Which lines below hold the word "vacancy"? Copy all of them.

Top of Exercise data

Relaxed structures: TaSi4C5

One point defect at a time was put into TaSi4C5: C vacancy (site 1 of 5); Si interstitial. The perfect cell has 40 atoms. Its lattice was held, and the atoms relaxed.

A neutral C vacancy (site 1 of 5) in TaSi4C5 (P3m1), 40-atom cell, relaxed in PBE:
{"group": "P3m1", "cell": {"a": 6.303, "c": 13.14}, "sites": [["C", "1a", 0, 0, 0.4501], ["C", "1b", "1/3", "2/3", 0.6437], ["C", "1c", "2/3", "1/3", 0.253], ["C", "1c", "2/3", "1/3", 0.8365], ["C", "3d", 0.0123, 0.5062, 0.0641], ["C", "3d", 0.1665, 0.3329, 0.255], ["C", "3d", 0.1674, 0.3347, 0.8373], ["C", "3d", 0.3331, 0.1666, 0.6438], ["C", "3d", 0.5001, 0.0002, 0.4494], ["Si", "1a", 0, 0, 0.2036], ["Si", "1a", 0, 0, 0.5972], ["Si", "1b", "1/3", "2/3", 0.7915], ["Si", "1c", "2/3", "1/3", 0.4021], ["Si", "3d", 0.0033, 0.5016, 0.208], ["Si", "3d", 0.1661, 0.3322, 0.4029], ["Si", "3d", 0.333, 0.1665, 0.7921], ["Si", "3d", 0.5002, 0.0004, 0.5972], ["Ta", "1c", "2/3", "1/3", 0.0012], ["Ta", "3d", 0.1493, 0.2986, 0.0012]]}

A neutral Si interstitial in TaSi4C5 (P3m1), 40-atom cell, relaxed in PBE:
{"group": "P3m1", "cell": {"a": 6.303, "c": 13.14}, "sites": [["C", "1a", 0, 0, 0.6375], ["C", "1b", "1/3", "2/3", 0.2661], ["C", "1b", "1/3", "2/3", 0.8284], ["C", "1c", "2/3", "1/3", 0.0774], ["C", "1c", "2/3", "1/3", 0.4528], ["C", "3d", 0.0012, 0.5006, 0.6395], ["C", "3d", 0.164, 0.3279, 0.0747], ["C", "3d", 0.1666, 0.3332, 0.4521], ["C", "3d", 0.3305, 0.1652, 0.8211], ["C", "3d", 0.3345, 0.1673, 0.2638], ["Si", "1a", 0, 0, 0.0919], ["Si", "1a", 0, 0, 0.7808], ["Si", "1b", "1/3", "2/3", 0.4094], ["Si", "1c", "2/3", "1/3", 0.2164], ["Si", "1c", "2/3", "1/3", 0.5966], ["Si", "3d", 0.0026, 0.5013, 0.7842], ["Si", "3d", 0.1669, 0.3338, 0.5954], ["Si", "3d", 0.1701, 0.3402, 0.2206], ["Si", "3d", 0.3338, 0.1669, 0.4076], ["Ta", "1b", "1/3", "2/3", 0.995], ["Ta", "3d", 0.3688, 0.1844, 0.9795]]}

O 3.792 11.016 13.725
O 6.98 4.008 13.922
O -0.523 9.477 13.928
O 6.002 9.185 13.957
O 1.998 8.148 14.097
O 9.92 3.815 14.157
O 5.038 1.2 14.282
F 5.466 6.226 14.886
C 2.135 1.575 14.964
F 0.518 3.258 15.031
C 7.185 4.621 15.018
F 2.603 5.619 15.012
C -0.718 8.83 14.995
C 3.731 10.748 14.977
F 1.427 11.2 14.98
F -0.209 1.215 15.082
C 1.44 7.672 15.129
F -2.808 7.757 15.08
F -2.826 9.923 15.144
C 9.633 4.432 15.209
C 5.755 9.395 15.173
C 4.557 1.403 15.411
F -1.242 5.262 15.371
C 0.78 2.022 15.506
C -2.149 8.844 15.549
C 5.907 5.189 15.643
C 0.191 8.003 15.648
C 9.099 0.104 15.667
F 9.306 1.431 15.679
F 4.934 4.266 15.654
C 8.383 4.856 15.67
F 7.615 7.998 15.663
C 4.629 10.017 15.723
C 3.223 1.636 15.797
C 2.24 6.59 15.868
C -2.229 4.716 16.102
F 6.711 1.982 16.245
C 6.865 8.988 16.15
F 3.36 7.117 16.393
F -5.404 10.048 16.361
H -0.136 7.508 16.549
C 5.58 1.348 16.566
F -1.768 3.571 16.629
H 8.348 5.394 16.605
F 5.883 0.059 16.824
H 3.041 1.884 16.831
F 0.729 2.071 16.836
H 4.494 9.98 16.794
F 6.062 5.641 16.887
F 1.56 6.013 16.866
F -2.192 8.795 16.882
F 2.37 11.026 16.925
F -2.488 5.554 17.116
F 6.385 8.605 17.338
F 5.125 1.887 17.705

A slab (C15Cu108F18H4O7), relaxed in r2SCAN+rVV10 with the first 54 atoms held:
152
Lattice="13.0813 0 0 -6.5407 11.3288 0 0 0 27.5" pbc="T T F"
Cu 2.907 0 6
Cu 7.267 0 6
Cu 11.628 0 6
Cu 0.727 1.259 6
Cu 5.087 1.259 6
Cu 9.448 1.259 6
Cu -1.454 2.518 6
Cu 2.907 2.518 6
Cu 7.267 2.518 6
Cu 0.727 3.776 6
Cu 5.087 3.776 6
Cu 9.448 3.776 6
Cu -1.454 5.035 6
Cu 2.907 5.035 6
Cu 7.267 5.035 6
Cu -3.634 6.294 6
Cu 0.727 6.294 6
Cu 5.087 6.294 6
Cu -1.454 7.553 6
Cu 2.907 7.553 6
Cu 7.267 7.553 6
Cu -3.634 8.811 6
Cu 0.727 8.811 6
Cu 5.087 8.811 6
Cu -5.814 10.07 6
Cu -1.453 10.07 6
Cu 2.907 10.07 6
Cu 1.454 0 8.055
Cu 5.814 0 8.055
Cu 10.174 0 8.055
Cu -0.727 1.259 8.055
Cu 3.634 1.259 8.055
Cu 7.994 1.259 8.055
Cu 1.454 2.518 8.055
Cu 5.814 2.518 8.055
Cu 10.174 2.518 8.055
Cu -0.727 3.776 8.055
Cu 3.634 3.776 8.055
Cu 7.994 3.776 8.055
Cu -2.907 5.035 8.055
Cu 1.454 5.035 8.055
Cu 5.814 5.035 8.055
Cu -0.727 6.294 8.055
Cu 3.634 6.294 8.055
Cu 7.994 6.294 8.055
Cu -2.907 7.553 8.055
Cu 1.454 7.553 8.055
Cu 5.814 7.553 8.055
Cu -5.087 8.811 8.055
Cu -0.727 8.811 8.055
Cu 3.634 8.811 8.055
Cu -2.907 10.07 8.055
Cu 1.454 10.07 8.055
Cu 5.814 10.07 8.055
Cu 2.185 1.247 10.095
Cu 6.528 1.239 10.146
Cu 10.9 1.243 10.098
Cu 0.005 2.5 10.086
Cu 4.365 2.495 10.144
Cu 8.72 2.508 10.13
Cu 2.178 3.758 10.09
Cu 6.531 3.764 10.096
Cu 10.875 3.772 10.098
Cu -0.016 5.028 10.07
Cu 4.358 5.011 10.102
Cu 8.706 5.01 10.114
Cu -2.194 6.28 10.079
Cu 2.163 6.28 10.077
Cu 6.532 6.274 10.096
Cu 4.346 7.537 10.067
Cu 8.71 7.539 10.078
Cu -0.005 7.556 10.116
Cu -2.191 8.795 10.079
Cu 2.162 8.806 10.102
Cu 6.545 8.811 10.097
Cu -4.382 10.062 10.127
Cu -0.001 10.06 10.102
Cu 4.348 10.067 10.12
Cu -2.189 11.323 10.114
Cu 2.179 11.315 10.112
Cu 6.54 11.315 10.141
Cu 7.242 0.03 12.148
Cu 0.706 1.306 12.115
Cu 9.455 1.268 12.129
Cu 7.271 2.5 12.126
Cu -1.425 2.56 12.07
Cu 2.903 2.584 12.136
Cu 0.71 3.821 12.098
Cu 2.885 5.042 12.126
Cu -1.447 5.055 12.115
Cu 7.264 5.063 12.132
Cu -3.636 6.306 12.109
Cu 0.714 6.269 12.125
Cu 5.064 6.295 12.108
Cu -1.487 7.519 12.133
Cu 2.906 7.494 12.095
Cu 7.265 7.522 12.115
Cu 5.08 8.743 12.08
Cu -3.642 8.769 12.125
Cu -1.5 10.007 12.087
Cu -3.649 11.271 12.129
Cu 5.057 1.241 12.213
Cu 5.058 3.795 12.165
Cu 9.462 3.8 12.189
Cu 0.659 8.71 12.189
Cu 2.974 9.996 12.154
Cu 7.252 10.004 12.217
Cu 5.104 11.308 12.154
O 1.437 10.04 13.442
O 2.197 1.265 13.687
O 6.581 3.859 13.8
O 10.797 0.596 13.904
O 6.778 10.44 14.142
O 5.043 0.597 14.157
O 9.498 3.744 14.173
H 1.263 10.071 14.389
F -0.051 1.935 14.907
C 10.675 0.066 15.046
C 2.239 1.285 14.966
C 6.694 4.293 15.002
F 7.102 7.799 15.031
F 8.532 1.092 15.109
F 4.848 5.766 15.07
C 6.149 9.97 15.124
C 9.152 4.283 15.241
C 4.548 0.489 15.302
F 4.46 3.668 15.453
C 5.353 4.653 15.646
C 4.924 10.408 15.634
C 1.051 1.957 15.664
C 7.85 4.52 15.72
C 3.269 0.834 15.762
F -2.566 6.11 15.813
C 9.524 0.636 15.886
F 1.348 3.246 15.905
F -1.638 4.153 15.867
C 6.888 8.84 15.864
F -0.206 10.362 15.881
C -2.77 4.809 16.111
F -4.993 9.27 16.279
C -1.008 11.323 16.377
F 9.962 1.668 16.63
H 4.59 9.994 16.573
H 7.75 4.93 16.713
F 2.464 11.052 16.722
H 3.096 0.794 16.827
F 6.311 1.013 16.782
F 0.76 1.375 16.836
F 6.226 8.37 16.928
F 5.438 4.881 16.958
F 10.05 4.73 17.424
F -1.614 10.82 17.456

A slab (C15Cu108F18H4O7), relaxed in r2SCAN+rVV10 with the first 54 atoms held:
152
Lattice="13.0813 0 0 -6.5407 11.3288 0 0 0 27.5" pbc="T T F"
Cu 2.907 0 6
Cu 7.267 0 6
Cu 11.628 0 6
Cu 0.727 1.259 6
Cu 5.087 1.259 6
Cu 9.448 1.259 6
Cu -1.454 2.518 6
Cu 2.907 2.518 6
Cu 7.267 2.518 6
Cu 0.727 3.776 6
Cu 5.087 3.776 6
Cu 9.448 3.776 6
Cu -1.454 5.035 6
Cu 2.907 5.035 6
Cu 7.267 5.035 6
Cu -3.634 6.294 6
Cu 0.727 6.294 6
Cu 5.087 6.294 6
Cu -1.454 7.552 6
Cu 2.907 7.552 6
Cu 7.267 7.552 6
Cu -3.634 8.811 6
Cu 0.727 8.811 6
Cu 5.087 8.811 6
Cu -5.814 10.07 6
Cu -1.454 10.07 6
Cu 2.907 10.07 6
Cu 1.454 0 8.056
Cu 5.814 0 8.056
Cu 10.174 0 8.056
Cu -0.727 1.259 8.056
Cu 3.634 1.259 8.056
Cu 7.994 1.259 8.056
Cu 1.454 2.518 8.056
Cu 5.814 2.518 8.056
Cu 10.174 2.518 8.056
Cu -0.727 3.776 8.056
Cu 3.634 3.776 8.056
Cu 7.994 3.776 8.056
Cu -2.907 5.035 8.056
Cu 1.454 5.035 8.056
Cu 5.814 5.035 8.056
Cu -0.727 6.294 8.056
Cu 3.634 6.294 8.056
Cu 7.994 6.294 8.056
Cu -2.907 7.552 8.056
Cu 1.454 7.552 8.056
Cu 5.814 7.552 8.056
Cu -5.087 8.811 8.056
Cu -0.727 8.811 8.056
Cu 3.634 8.811 8.056
Cu -2.907 10.07 8.056
Cu 1.454 10.07 8.056
Cu 5.814 10.07 8.056
Cu 2.183 1.249 10.092
Cu 6.538 1.239 10.128
Cu 10.901 1.243 10.099
Cu 0.004 2.502 10.086
Cu 4.357 2.5 10.127
Cu 8.721 2.513 10.126
Cu 2.175 3.759 10.095
Cu 6.531 3.767 10.096
Cu 10.877 3.771 10.1
Cu -0.015 5.026 10.073
Cu 4.357 5.013 10.099
Cu 8.706 5.011 10.116
Cu -2.193 6.28 10.079
Cu 2.165 6.279 10.08
Cu 6.533 6.273 10.098
Cu 4.347 7.54 10.067
Cu 8.711 7.537 10.074
Cu -0.002 7.553 10.115
Cu -2.183 8.807 10.102
Cu 2.162 8.806 10.102
Cu 6.543 8.809 10.099
Cu -4.384 10.06 10.122
Cu -0.009 10.059 10.12
Cu 4.348 10.069 10.127
Cu -2.19 11.311 10.108
Cu 2.18 11.311 10.109
Cu 6.537 11.312 10.143
Cu 7.258 0.047 12.146
Cu 0.702 1.304 12.112
Cu 5.072 1.264 12.143
Cu 9.46 1.273 12.12
Cu 7.267 2.495 12.128
Cu -1.425 2.555 12.078
Cu 2.902 2.575 12.146
Cu 0.712 3.809 12.109
Cu 2.886 5.035 12.131
Cu -1.444 5.051 12.116
Cu 7.263 5.066 12.14
Cu -3.638 6.304 12.108
Cu 0.716 6.261 12.127
Cu 5.061 6.291 12.104
Cu -1.485 7.51 12.129
Cu 2.907 7.491 12.097
Cu 7.259 7.522 12.115
Cu 5.075 8.745 12.084
Cu -3.66 8.759 12.112
Cu -3.677 11.281 12.103
Cu 5.054 3.789 12.161
Cu 9.46 3.794 12.186
Cu 0.667 8.701 12.184
Cu -1.506 10.006 12.151
Cu 2.971 10.002 12.159
Cu 7.239 10.006 12.222
Cu 5.096 11.313 12.172
O 1.425 10.039 13.438
O 2.336 1.201 13.717
O 6.639 3.864 13.787
O -1.7 11.175 13.891
O 10.894 0.63 13.958
O 9.558 3.854 14.166
O 6.84 10.41 14.174
H 1.279 10.064 14.391
C 2.373 1.02 14.979
C 6.73 4.176 15.029
C 10.754 0.076 15.085
F 0.177 1.92 15.069
F 4.608 5.217 15.131
F 6.553 7.58 15.053
C 6.186 9.919 15.128
C -2.15 10.967 15.062
F 8.594 1.079 15.167
F -1.277 8.778 15.209
C 9.184 4.31 15.263
F 4.716 3.1 15.587
C 3.287 0.233 15.665
C 5.367 4.273 15.716
C 4.974 10.382 15.651
C 1.307 1.779 15.773
C 7.871 4.435 15.758
C 6.827 8.683 15.789
F -4.923 8.803 15.843
C 9.614 0.659 15.934
F -1.609 4.224 15.904
F -2.588 6.156 15.894
C -1.339 9.946 15.865
F -0.064 10.382 16.016
F 1.753 3.011 16.07
C -2.76 4.843 16.157
F 10.058 1.724 16.627
H 4.625 9.949 16.577
H 3.114 0.047 16.714
H 7.751 4.751 16.783
F 2.58 11.106 16.814
F 1.002 1.163 16.925
F 5.444 4.558 17.017
F 6.381 8.453 17.029
F -1.829 9.715 17.082
F 10.054 4.722 17.465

Bottom of Exercise data

- **Result of the exercise**
One point defect at a time was put into TaSi4C5: C vacancy (site 1 of 5); Si interstitial. The perfect cell has 40 atoms. Its lattice was held, and the atoms relaxed.
A neutral C vacancy (site 1 of 5) in TaSi4C5 (P3m1), 40-atom cell, relaxed in PBE:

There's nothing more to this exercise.